Brings the Shadowplay game recorder to mobile machines
Wed Mar 12 2014, 16:00

CHIP DESIGNER Nvidia has unveiled what it is calling "the fastest graphics processing units (GPUs) ever launched" for notebooks, with four models that make up the Geforce 800M series - the GTX 850M, the GTX 860M, GTX 870M and GTX 880M.

Nvidia said the GPUs deliver double-digit increases in performance, 15 percent for the 880M and 30 percent for the 870M, both of which use Nvidia's Kepler architecture, and improvements of 40 percent for the 860M and 60 percent for the 850M, which are based on its Maxwell architecture.

Nvidia Logo

The entry-level GPU in the 800M series is the GTX 850M, which Nvidia said can play AAA gaming titles at HD 1080p resolution with game settings on "high" and will appear in smaller, slimmer and lighter notebooks.

Speaking to The INQUIRER, Nvidia's product marketing manager of Tegra mobile processors and Geforce GPUs, Mark Aevermann said, "A lot of that is to do with the fact that Maxwell is much more powerful than its predecessor and much more efficient, so the types of experiences you can get on those notebooks [with that GPU] are going to go way up," 

The Nvidia GTX 850M is said to be 30 percent faster than the record-setting performance king three years ago, the Geforce 580M but is also much more affordable, making the "rich PC gaming experience more accessible".

Perhaps the most notable feature this mobile GPU line brings to market is some new features within Geforce Experience, which are arriving on notebooks for the first time.

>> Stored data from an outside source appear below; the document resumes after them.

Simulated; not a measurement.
{"formula": "MoPt", "space_group": "Pmma", "property": "relaxed structure and ground state", "method": {"name": "HSEsol", "program": "dft", "in_general": "The crystal is relaxed with density functional theory in a plane-wave PAW code, using HSEsol, a hybrid of PBEsol with a quarter of exact exchange at short range, with spin. DFT starts from a learned potential's guess (PET-MAD or PET-OMat) where that lies near the starting structure, and from the starting structure too where the guess goes far. A few collinear magnetic orders are tried wherever a moment survives, and the relaxation keeps the starting symmetry unless such an order lowers it. All this is at 0 K, for perfectly ordered crystals, without zero-point energy, spin–orbit coupling, a Hubbard U or long-range dispersion forces. Here r²SCAN relaxes each crystal first and searches its magnetic orders. HSEsol then relaxes it again on a coarser k-mesh, and its energy is corrected to the usual mesh by the change that r²SCAN shows between the two. In HSE06, where we tested it, that leaves an error of about 2 meV per atom in an insulator, and up to 20 in a metal. Where both functionals give a crystal no moments and a gap of over 0.15 eV, and r²SCAN shows that the coarser mesh displaces its structure, that is corrected in the same way.", "caveats": ["HSEsol keeps HSE06's screening length, which HSE06's authors chose partly by its agreement with 13 solids' measured band gaps."]}, "notes": ["HSEsol began from r²SCAN's result, and ran on a coarser k-mesh. Its energy is corrected to the usual mesh by the change that r²SCAN shows between the two, which in a metal leaves it uncertain by 5 to 20 meV per atom."], "structure": {"cell": {"a": 4.421, "b": 2.693, "c": 4.911}, "sites": [["Mo", "2e", 0.25, 0, 0.1618], ["Pt", "2f", 0.25, 0.5, 0.6622]], "relaxed_in": "HSEsol", "starting_structure": "a calculated one from the Materials Project", "before_relaxation": {"space_group": "Pmma", "cell": {"a": 4.477, "b": 2.734, "c": 4.958}, "sites": [["Mo", "2e", 0.25, 0, 0.1618], ["Pt", "2f", 0.25, 0.5, 0.6627]]}}, "values": {"volume_Å3_per_atom": 14.62, "density_g_per_cm3": 16.53, "formation_energy_eV_per_atom": -0.375, "band_gap_eV": 0.0, "magnetic_order": "none"}, "notes_on_the_results": {"notes": ["Relaxed MoPt: space group Pmma, 4 atoms in the primitive cell, 14.62 Å³ per atom, 16.53 g/cm³", "Neighbours: Mo has 4 Mo (2 at 2.69 and 2 at 2.72 Å) and 8 Pt (4 at 2.73 and 4 at 2.80 Å) [anticuboctahedron]. Pt has 4 Pt (2 at 2.69 and 2 at 2.72 Å) and 8 Mo (4 at 2.73 and 4 at 2.80 Å) [anticuboctahedron].", "Formation energy: −0.375 eV per atom, from bcc Mo (space group Im-3m) and fcc Pt (space group Fm-3m, ferromagnetic in the lowest state that our search found in HSEsol, unlike the real metal).", "Magnetism: no moments. No lower state with moments came from a search in r²SCAN, or from a start with high spins in HSEsol.", "r²SCAN had relaxed the crystal to 15.12 Å³ per atom.", "Band gap (HSEsol): none, so it is a metal."]}, "run_times": {"this_calculation": ["r²SCAN single point, 14 runs: from 4 s (4 atoms, 144 k-points, spin-polarised) to 37 s (8 atoms, 264 k-points, spin-polarised, light settings) on 4 vCPUs, summing to 2.5 min.", "r²SCAN relaxation, 2 runs (4 atoms, 6 steps): 7 s (600 k-points) and 38 s (3,520 k-points) on 4 vCPUs.", "HSEsol single point, 3 runs (4 atoms, 432 k-points): from 50 s to 2.0 min (spin-polarised) on 16 vCPUs (AMD EPYC), summing to 4.9 min.", "HSEsol relaxation (4 atoms, 432 k-points, 6 steps): 7.2 min on 16 vCPUs (AMD EPYC).", "Together these used 3.4 vCPU-hours."]}}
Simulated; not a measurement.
{"formula": "SnS2", "space_group": "P-3m1", "property": "an insulator's quasiparticle gap, as photoemission measures it", "method": {"name": "a repeat of G₀W₀, starting from the crystal as relaxed in r²SCAN+rVV10", "program": "VASP 6.6.1", "settings": {"start": "r²SCAN"}, "as_run": ["G₀W₀ was repeated only on a coarser k-mesh and with the smaller bases, with no estimate of the repeat's own error. The corrections for finer meshes and for the largest basis are our DFT code's in both results, and are unchecked."], "by_quantity": ["band gap, least direct gap: G₀W₀ from r²SCAN"], "the_first_calculation_in_general": "One step of many-body perturbation theory corrects a starting functional's band edges for screened exchange and correlation. Excitons, phonons and spin–orbit coupling, which usually lower absorption edges, are left out. Started from r²SCAN it averaged 0.1 eV above 24 simple solids' measured gaps, and started from HSE06 0.3, scattering by 0.2. From r²SCAN, shallow filled d levels left gaps too narrow, by 1.4 eV in CuCl and 0.5 in ZnO, probably partly because our basis is incomplete. Our DFT code calculates the quasiparticle levels. Our own scripts extrapolate them in plane waves and k-points, interpolate the corrections onto the crystal's denser bands, and for heavy atoms may estimate spin–orbit coupling from its effect in r²SCAN."}, "caution": "Some of these results are doubtful; see the notes after them.", "values": {"band_gap_by_G₀W₀_from_r²SCAN_in_eV": 2.64, "least_direct_gap_by_G₀W₀_from_r²SCAN_in_eV": 3.04, "excess_of_the_least_direct_gap_over_the_band_gap_by_G₀W₀_from_r²SCAN_in_eV": 0.39}, "structure": {"cell": {"a": 3.661, "c": 5.965}, "sites": [["Sn", "1a", 0, 0, 0], ["S", "2d", "1/3", "2/3", 0.2455]], "relaxed_in": "r²SCAN+rVV10", "starting_structure": "a measured one from the Crystallography Open Database"}, "notes_on_the_results": {"notes": ["VASP repeated G₀W₀ from r²SCAN on the ground state's structure, with its own PAW files, on 64 k-points. A band edge lies off that mesh, so the two codes are taken to differ there as they do on it. VASP also repeated the runs that extrapolate the basis, up to a cutoff of 260 eV in the screening, on a coarse mesh. The corrections for finer meshes and higher cutoffs are our DFT code's.", "Band gap by G₀W₀: 2.64 eV with VASP's runs in place of those of our DFT code, against 2.59 from our DFT code alone. The least direct gap is 3.04 eV, against 2.98.", "G₀W₀ was repeated only on a coarser k-mesh and with the smaller bases, with no estimate of the repeat's own error. The corrections for finer meshes and for the largest basis are our DFT code's in both results, and are unchecked."]}, "run_times": {"this_calculation": ["VASP, G₀W₀@r²SCAN quasiparticle energies with their ground state, 4 runs (3 atoms): from 39 s (9 k-points, 352 bands, 165 eV screening cutoff) to 3.0 min (4×4×4 k-mesh, 176 bands, 100 eV screening cutoff) on 16 vCPUs (AMD EPYC), summing to 5.7 min."]}}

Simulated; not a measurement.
{"formula": "Li2AgTcCl8", "space_group": "C2/m", "property": "Bader charges", "method": {"name": "r²SCAN, with Bader's analysis of the density", "program": "our DFT code", "known_error": "In our tests on over 100 crystals, our DFT code's and VASP's mean charges of an element differed by 0.01 e in the median, and by about 0.3 e at most, in perchlorates, where our DFT code's match a calculation with all the electrons."}, "notes": ["Sites are numbered by element in the order of the structure's list, and are given only where an element's atoms differ by 0.05 e or more.", "A Bader charge is not an oxidation state: in a salt it's usually smaller, and in an alloy it also counts how the atoms share the space.", "Our own script averages the atoms' charges, and gives any maximum of the density on a bond between two like atoms of a non-metal or metalloid to those atoms.", "The remaining notes are on the crystal's structure and ground state.", "r²SCAN can choose the wrong magnetic order, or give one to a crystal that really has none."], "caution": "The crystal's structure or ground state is in some doubt; see the notes after the results.", "values": {"mean_charges_e": {"Li": 0.92, "Ag": 0.84, "Tc": 1.74, "Cl": -0.55}, "charges_of_unlike_sites_e": {"Cl1": -0.62, "Cl2": -0.6, "Cl3": -0.44, "Cl4": -0.55}, "mean_basin_volumes_Å3": {"Li": 3.9, "Ag": 17.7, "Tc": 12.3, "Cl": 30.5}}, "structure": {"cell": {"a": 9.332, "b": 7.897, "c": 7.707, "beta": 95.07}, "sites": [["Li", "4i", 0.4577, 0, 0.7514], ["Ag", "2a", 0, 0, 0], ["Tc", "2c", 0, 0, 0.5], ["Cl", "4g", 0, 0.3047, 0], ["Cl", "4h", 0, 0.2999, 0.5], ["Cl", "4i", 0.1654, 0, 0.288], ["Cl", "4i", 0.1893, 0, 0.7233]], "relaxed_in": "r²SCAN", "starting_structure": "a calculated one from the Alexandria database"}, "ground_state": {"method": "r²SCAN", "program": "our DFT code", "energy_above_hull_meV_per_atom": 41, "magnetic_order": "antiferromagnetic"}, "notes_on_the_results": {"notes": ["The remaining notes are on the crystal's structure and ground state.", "Without a U, the gap in r²SCAN of a compound with moments on an open d shell can be several times too narrow."]}, "run_times": {"this_property": ["Our DFT code, r²SCAN single point with Bader charges (24 atoms, 72 k-points, spin-polarised): 22 s on 16 vCPUs (AMD EPYC)."]}}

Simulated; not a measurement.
{"formula": "In2NpO6", "space_group": "P4_2/mnm", "property": "Bader charges", "method": {"name": "r²SCAN+U (U = 1 eV on Np), with Bader's analysis of the density", "program": "our DFT code", "known_error": "In our tests on over 100 crystals, our DFT code's and VASP's mean charges of an element differed by 0.01 e in the median, and by about 0.3 e at most, in perchlorates, where our DFT code's match a calculation with all the electrons."}, "notes": ["A Bader charge is not an oxidation state: in a salt it's usually smaller, and in an alloy it also counts how the atoms share the space.", "Our own script averages the atoms' charges, and gives any maximum of the density on a bond between two like atoms of a non-metal or metalloid to those atoms.", "The values leave out spin–orbit coupling.", "The remaining notes are on the crystal's structure and ground state.", "The ground state's moments on neptunium are the spins alone, without the orbital moments that spin–orbit coupling brings. The real moments on neptunium, and their order, may be quite different, or they may vanish.", "With spin–orbit coupling a gap in r²SCAN+U is usually too narrow, so it needn't be nearer the real one than the gap without.", "r²SCAN+U can choose the wrong magnetic order, or give one to a crystal that really has none."], "caution": "The crystal's structure or ground state is in some doubt; see the notes after the results.", "values": {"mean_charges_e": {"In": 2.04, "Np": 2.89, "O": -1.16}, "mean_basin_volumes_Å3": {"In": 11.7, "Np": 14.0, "O": 13.9}}, "structure": {"cell": {"a": 4.934, "c": 9.898}, "sites": [["In", "4e", 0, 0, 0.3342], ["Np", "2a", 0, 0, 0], ["O", "4f", 0.297, 0.297, 0], ["O", "8j", 0.307, 0.307, 0.3401]], "relaxed_in": "r²SCAN+U (U = 1 eV on Np)", "starting_structure": "a calculated one from the Alexandria database"}, "ground_state": {"method": "r²SCAN+U", "program": "our DFT code", "energy_above_hull_meV_per_atom": 7, "magnetic_order": "antiferromagnetic"}, "notes_on_the_results": {"notes": ["The remaining notes are on the crystal's structure and ground state.", "The ground state's band edges weren't searched for again with spin–orbit coupling, so its gap with that may be too wide."]}, "run_times": {"this_property": ["Our DFT code, r²SCAN+U single point with Bader charges (36 atoms, 96 k-points, spin-polarised): 83 s on 16 vCPUs (Intel Xeon)."]}}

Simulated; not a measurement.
{"formula": "Sr2GeS4", "space_group": "Pnma", "property": "effective masses", "method": {"name": "r²SCAN+rVV10 without spin–orbit coupling or phonons, as the bare bands' conductivity masses, averaged over each edge's carriers at 300 K", "program": "The DFT code and BoltzTraP2 26.3.1", "known_error": "In our tests against HSE06 with spin–orbit coupling, r²SCAN's mean masses were 8% off for the electrons of 12 semiconductors and 13% off for the holes of nine, which were mostly too light."}, "notes": ["A carrier's mass is the harmonic mean over directions.", "The distance to the next band is the least at one k-point, among the states within 0.1 eV of the edge.", "The remaining notes are on the crystal's structure and ground state.", "The gap in r²SCAN+rVV10 is typically 20 to 30% too narrow, by our tests."], "caution": "The crystal's structure or ground state is in some doubt; see the notes after the results.", "structure": {"cell": {"a": 8.756, "b": 6.665, "c": 11.897}, "sites": [["Sr", "4c", 0.0562, 0.25, 0.1617], ["Sr", "4c", 0.3606, 0.25, 0.895], ["Ge", "4c", 0.2589, 0.25, 0.5559], ["S", "4c", 0.0025, 0.25, 0.8916], ["S", "4c", 0.2326, 0.25, 0.3726], ["S", "8d", 0.1465, 0.5179, 0.6202]], "relaxed_in": "r²SCAN+rVV10", "starting_structure": "a calculated one from the Open Quantum Materials Database"}, "values": {"electron_mass_mₑ": 0.56, "electron_masses_by_direction_mₑ": {"along b": 0.32, "along c": 0.57, "along a": 2.2}, "electron_density_of_states_mass_mₑ": 0.68, "effective_density_of_conduction_states_at_300_K_per_cm3": 1.4e+19, "conduction_bottom_at": "Γ", "distance_to_the_next_conduction_band_eV": 0.19, "hole_mass_mₑ": 0.94, "hole_masses_by_direction_mₑ": {"along b": 0.38, "along c": 2.5, "along a": 5.8}, "hole_density_of_states_mass_mₑ": 1.6, "effective_density_of_valence_states_at_300_K_per_cm3": 4.9e+19, "valence_top_at": "Γ", "distance_to_the_next_valence_band_eV": 0.0}, "ground_state": {"method": "r²SCAN+rVV10", "program": "dft", "energy_above_hull_meV_per_atom": 52, "magnetic_order": "none"}, "notes_on_the_results": {"notes": ["The remaining notes are on the crystal's structure and ground state.", "The crystal's relaxation moved far from the starting structure.", "The crystal lies 52 meV per atom above another structure of this formula, one from the Materials Project in space group P2_1/m."]}, "run_times": {"this_property": ["r²SCAN+rVV10 single point with band energies, 6 runs (28 atoms, 18 k-points): from 29 s (bands at 24 k-points) to 3.4 min (bands at 320 k-points) on 16 vCPUs (Intel Xeon), summing to 9.1 min.", "BoltzTraP2, band interpolation and Boltzmann transport (28 atoms, 13 bands, 628 irreducible k-points): 9 s on 4 vCPUs (Intel Xeon).", "Together these used 2.4 vCPU-hours."]}}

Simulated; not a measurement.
{"formula": "CsEuZnSe3", "space_group": "Cmcm", "property": "magnetic ground state among collinear orders", "method": {"name": "r²SCAN+rVV10", "program": "dft", "known_error": "On compounds whose moments are Eu's in our tests, it told rightly whether a magnet has a net moment or is an antiferromagnet in 40 of 65, gave a net moment to 25 of the 51 antiferromagnets, and gave moments to all 6 that have no magnetic order. Its competing phases and elements may have used any of our builds. Put on one zero, their energies agreed within 0.13 meV per atom in nine of ten, but about one magnetic run in fifty ended in another state."}, "notes": ["The moments are spins alone, and a site's is that within a sphere whose radius is about 0.4 of its atom's shortest bond.", "A label such as Se1 counts that element's sites, in the structure's order.", "r²SCAN puts Eu's filled 4f levels too high, which narrows the gap of a compound of divalent Eu or closes it, and its volume can be 5% too small."], "caution": "Some of these results are doubtful; see the notes after them.", "values": {"magnetic_order": "antiferromagnetic", "kind_of_order_is_decided_in_this_method": false, "net_moment_μB_per_formula_unit": 0.0, "site_moments_μB": {"Eu": [6.42, -6.42], "Se1": [0.06, -0.06], "Se2": [0.12, -0.12]}, "list_of_orders": [{"order": "the ground state's order (spins opposed in none of the Eu–Eu pairs at 4.20 Å, none at 5.62 Å and all at 8.09 Å)", "energy_meV_per_magnetic_atom": -0.6}, {"order": "parallel spins", "energy_meV_per_magnetic_atom": 0}, {"order": "spins opposed in none of the Eu–Eu pairs at 4.20 Å, half at 5.62 Å and all at 8.09 Å", "energy_meV_per_magnetic_atom": 6.5}, {"order": "spins opposed in none of the Eu–Eu pairs at 4.20 Å, half at 5.62 Å and none at 8.09 Å", "energy_meV_per_magnetic_atom": 6.8}, {"order": "spins opposed in none of the Eu–Eu pairs at 4.20 Å, all at 5.62 Å and all at 8.09 Å", "energy_meV_per_magnetic_atom": 8.5}]}, "structure": {"cell": {"a": 4.204, "b": 15.626, "c": 11.234}, "sites": [["Cs", "4c", 0, 0.261, 0.25], ["Eu", "4a", 0, 0, 0], ["Zn", "4c", 0, 0.5412, 0.25], ["Se", "4c", 0, 0.9476, 0.25], ["Se", "8f", 0, 0.3786, 0.5644]], "relaxed_in": "r²SCAN+rVV10", "starting_structure": "a calculated one, made by putting other elements into a structure from the Materials Project or the Crystallography Open Database and relaxing it with the learned potential PET-OMat"}, "ground_state": {"method": "r²SCAN+rVV10", "program": "dft", "energy_above_hull_meV_per_atom": 22}, "notes_on_the_results": {"notes": ["By their coarse meshes of k-points, the list's energies can be several meV off.", "The magnetic order is undecided, since the lowest states are too close to rank with confidence. One of them has a net moment of 6.0 μB per formula unit, and the values are for another. Spins are parallel out to 7.02 Å, and opposed in all of the Eu–Eu pairs at 8.09 Å and in none at 8.41 Å. The spins form alternating (010) layers, 7.8 Å apart. The pairs that Se bridges at over 140° are Eu–Se–Eu at 5.62 Å (148°), all parallel.", "This is the lowest state found from ten collinear starts. The list's distances and energies, per Eu, are from rougher runs with fewer k-points, on the structure relaxed from parallel spins. With the full k-points, and relaxed only where that promised a gain, this state lies 0.4 meV per Eu below parallel spins. Relaxing this order promised next to no gain, so its structure is the one to which the parallel start relaxed. The list leaves out further states, from +9.1 up.", "r²SCAN+rVV10 can choose the wrong magnetic order in a metal."]}}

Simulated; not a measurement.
{"formula": "Sr3Sn5S12", "space_group": "Ia-3d", "property": "vacancy", "of": {"defect": "Sn vacancy", "site": ["Sn", "16a", 0, 0, 0], "charge": 0}, "method": {"name": "r²SCAN+rVV10 supercell, relaxed in a fixed cell", "program": "dft", "known_error": "In 25 pure metals the vacancy's energy was 0.3 eV from the measured one on average and up to 1.1 eV off; no alloy or metallic compound was checked, and of magnetic compounds only two oxides, whose O vacancies were 0.3 and 0.9 eV too high."}, "notes": ["It is in a supercell of 80 atoms that repeats every 13.9 Å.", "In the compound the chemical potential of Sn is at most its element's, and wherever it is lower, the vacancy costs less by as much.", "An element's sites are numbered in the order in which the structure lists them.", "The values leave out spin–orbit coupling."], "structure": {"cell": {"a": 16.049}, "sites": [["Sr", "24c", 0.125, 0, 0.25], ["Sn", "16a", 0, 0, 0], ["Sn", "24d", 0.375, 0, 0.25], ["S", "96h", 0.0284, 0.0613, 0.6522]], "relaxed_in": "r²SCAN+rVV10", "starting_structure": "a calculated one from the Alexandria database"}, "values": {"formation_energy_with_its_atom_put_in_its_element_eV": 1.81, "the_same_with_no_atom_moved_eV": 3.13, "element_as": "grey Sn (space group Fd-3m)", "change_of_net_moment_muB": 0.0}, "ground_state": {"method": "r²SCAN+rVV10", "program": "dft", "energy_above_hull_meV_per_atom": 60, "magnetic_order": "none"}, "notes_on_the_results": {"notes": ["Of the sites that DFT relaxed, the cheapest is Sn1. The energy with no atom moved is rough, since it adds the gain by relaxing as found on the relaxation's coarser k-points.", "Relaxing moves the nearest atoms: 6 S by 0.05 Å inwards.", "The final run's finer k-points raised the vacancy's energy by 0.39 eV, which is included. The vacancy is set against the supercell relaxed without it, which lies 0.05 eV under the undistorted crystal. A learned potential (PET-OMat) gave DFT its first guesses, and found no other low minimum by pushing the atoms around this vacancy. Also relaxed: Sn2 from its first guess, 0.23 eV higher (its largest move is Sr's 0.18 Å); Sn2 from a pushed guess, 0.67 eV higher (its largest move is S's 2.04 Å and its shortest new contact is S–S at 2.05 Å). That comparison is only on the relaxation's coarser k-points.", "The remaining notes are on the crystal's structure and ground state.", "The ground state's Fermi level lies about 0.7 eV above a gap of about 0.9 eV, with 8 electrons between them for every 80 atoms."]}, "run_times": {"this_property": ["The learned potential PET-OMat, relaxations of a supercell with a vacancy (79 atoms, 2 defect positions): 48 s on 16 vCPUs (AMD EPYC).", "r²SCAN+rVV10 relaxation in a fixed cell, 5 runs (2×2×2 k-mesh): from 31 s (80 atoms, 7 steps) to 5.5 min (79 atoms, 12 steps) on 16 vCPUs, summing to 8.5 min.", "r²SCAN+rVV10 single point, 12 runs: from 13 s (79 atoms, 2×2×2 k-mesh) to 12 min (79 atoms, 3×3×3 k-mesh, spin-polarised) on 16 vCPUs, summing to 25 min.", "Together these used 9.1 vCPU-hours.", "Its runs, timed or not, include those on the perfect crystal, but not any shared ones behind its element's energy."]}}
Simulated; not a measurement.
{"formula": "C11H14N2OS", "space_group": "P-1", "property": "band gap", "method": {"name": "HSE06, without phonons or spin–orbit coupling, but for the values that name the coupling", "program": "dft", "known_error": "In our tests on crystals of molecules or rare-gas atoms, HSE06's gap was 2 to 4.6 eV narrower than our G₀W₀'s and 3.8 narrower than one measured band gap, though 0.3 above one edge of absorption."}, "notes": ["HSE06's band edges were sought on its k-mesh, at points where the ground state's bands lie at or near their edges, and where its own levels pointed to a narrower gap. So a place that symmetry doesn't fix is usually taken from those bands, and is only rough.", "Coordinates of k are in the reciprocal axes of the conventional cell."], "values": {"band_gap_eV": 4.12, "gap_type": "indirect, but nearly direct", "valence_top_at": "zone-boundary point k = (0.5, 0.5, 0)", "conduction_bottom_at": "near k = (0.14, 0.13, −0.33)", "least_direct_gap_eV": 4.15, "least_direct_gap_at": "zone-boundary point k = (0, 0, 0.5)", "band_gap_with_spin_orbit_eV": 4.12}, "structure": {"cell": {"a": 7.677, "b": 7.864, "c": 9.81, "alpha": 86.91, "beta": 77.47, "gamma": 65.31}, "sites": [["C", "2i", -0.0256, 0.2501, 0.429], ["C", "2i", 0.1123, 0.0642, 0.3573], ["C", "2i", 0.1382, 0.7453, 0.0055], ["C", "2i", 0.1514, 0.5732, 0.0562], ["C", "2i", 0.2639, 0.7536, 0.8827], ["C", "2i", 0.2901, 0.4064, 0.9858], ["C", "2i", 0.3024, 0.2224, 0.0424], ["C", "2i", 0.4048, 0.5901, 0.8095], ["C", "2i", 0.4152, 0.4181, 0.8624], ["C", "2i", 0.4599, 0.3997, 0.3226], ["C", "2i", 0.4659, 0.8462, 0.3041], ["H", "2i", -0.0215, 0.7174, 0.4825], ["H", "2i", 0.0288, 0.8723, 0.0625], ["H", "2i", -0.037, 0.3593, 0.3528], ["H", "2i", 0.0488, 0.5683, 0.1501], ["H", "2i", 0.1712, 0.7481, 0.5378], ["H", "2i", 0.1722, 0.2431, 0.1231], ["H", "2i", 0.2518, 0.8874, 0.8401], ["H", "2i", 0.3112, 0.1279, 0.9612], ["H", "2i", 0.2929, 0.7914, 0.2038], ["H", "2i", 0.3324, 0.0671, 0.4456], ["H", "2i", 0.3095, 0.4459, 0.3079], ["H", "2i", 0.4323, 0.1531, 0.0873], ["H", "2i", 0.4532, 0.4896, 0.4064], ["H", "2i", 0.4913, 0.7436, 0.6425], ["O", "2i", 0.0591, 0.978, 0.2874], ["N", "2i", 0.304, 1.0002, 0.372], ["N", "2i", 0.436, 0.7492, 0.2114], ["S", "2i", 0.3137, 0.2029, 0.6609]], "relaxed_in": "r²SCAN+rVV10", "starting_structure": "a measured one from the Crystallography Open Database"}, "ground_state": {"method": "r²SCAN+rVV10", "program": "dft", "energy_above_hull_meV_per_atom": 134, "band_gap_eV": 3.24, "magnetic_order": "none"}, "notes_on_the_results": {"notes": ["Spin–orbit coupling doesn't change the gap in r²SCAN on this structure, and so is taken not to change HSE06's.", "The remaining notes are on the crystal's structure and ground state.", "Its volume ends 10% smaller than in the measured structure from which it began. The calculation leaves out thermal and zero-point expansion."]}, "run_times": {"this_property": ["HSE06 single point with band energies (58 atoms, 12 k-points, bands at 7 k-points): 25 s on 16 vCPUs (AMD EPYC).", "r²SCAN single point, 2 runs (58 atoms): 6 s (18 k-points) and 15 s (80 k-points) on 16 vCPUs (AMD EPYC).", "r²SCAN single point with band energies, 2 runs (58 atoms, 18 k-points): 8 s (bands at 44 k-points) and 28 s (bands at 107 k-points) on 16 vCPUs.", "r²SCAN+SOC single point with band energies (58 atoms, 18 k-points, with a search for the band edges over many further k-points): 28 s on 16 vCPUs (Intel Xeon).", "Together these used 29 vCPU-minutes.", "Of these, the runs added for a study of the band edges with spin–orbit coupling (methods run: r²SCAN, r²SCAN+SOC) used 23 vCPU-minutes.", "A calculation may also rest on runs that weren't added for it."]}}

The additions to the tool are what Nvidia said are "big requested features" by end users, offering intricate game settings optimisation, automatic driver downloads and a gameplay recording function called Shadowplay, which were previously only available on desktop GPUs.

However, the feature Nvidia identified as the most significant in the introduction of the 800M series is Batteryboost, which it said can deliver twice the game-playing time on notebook battery packs than was previously possible when unplugged from mains power.

"Like a lot of technologies, we built this to be completely automatic as we know that it's not intuitive if it's not easy for users to get the benefit as seamlessly as possible," Aevermann said.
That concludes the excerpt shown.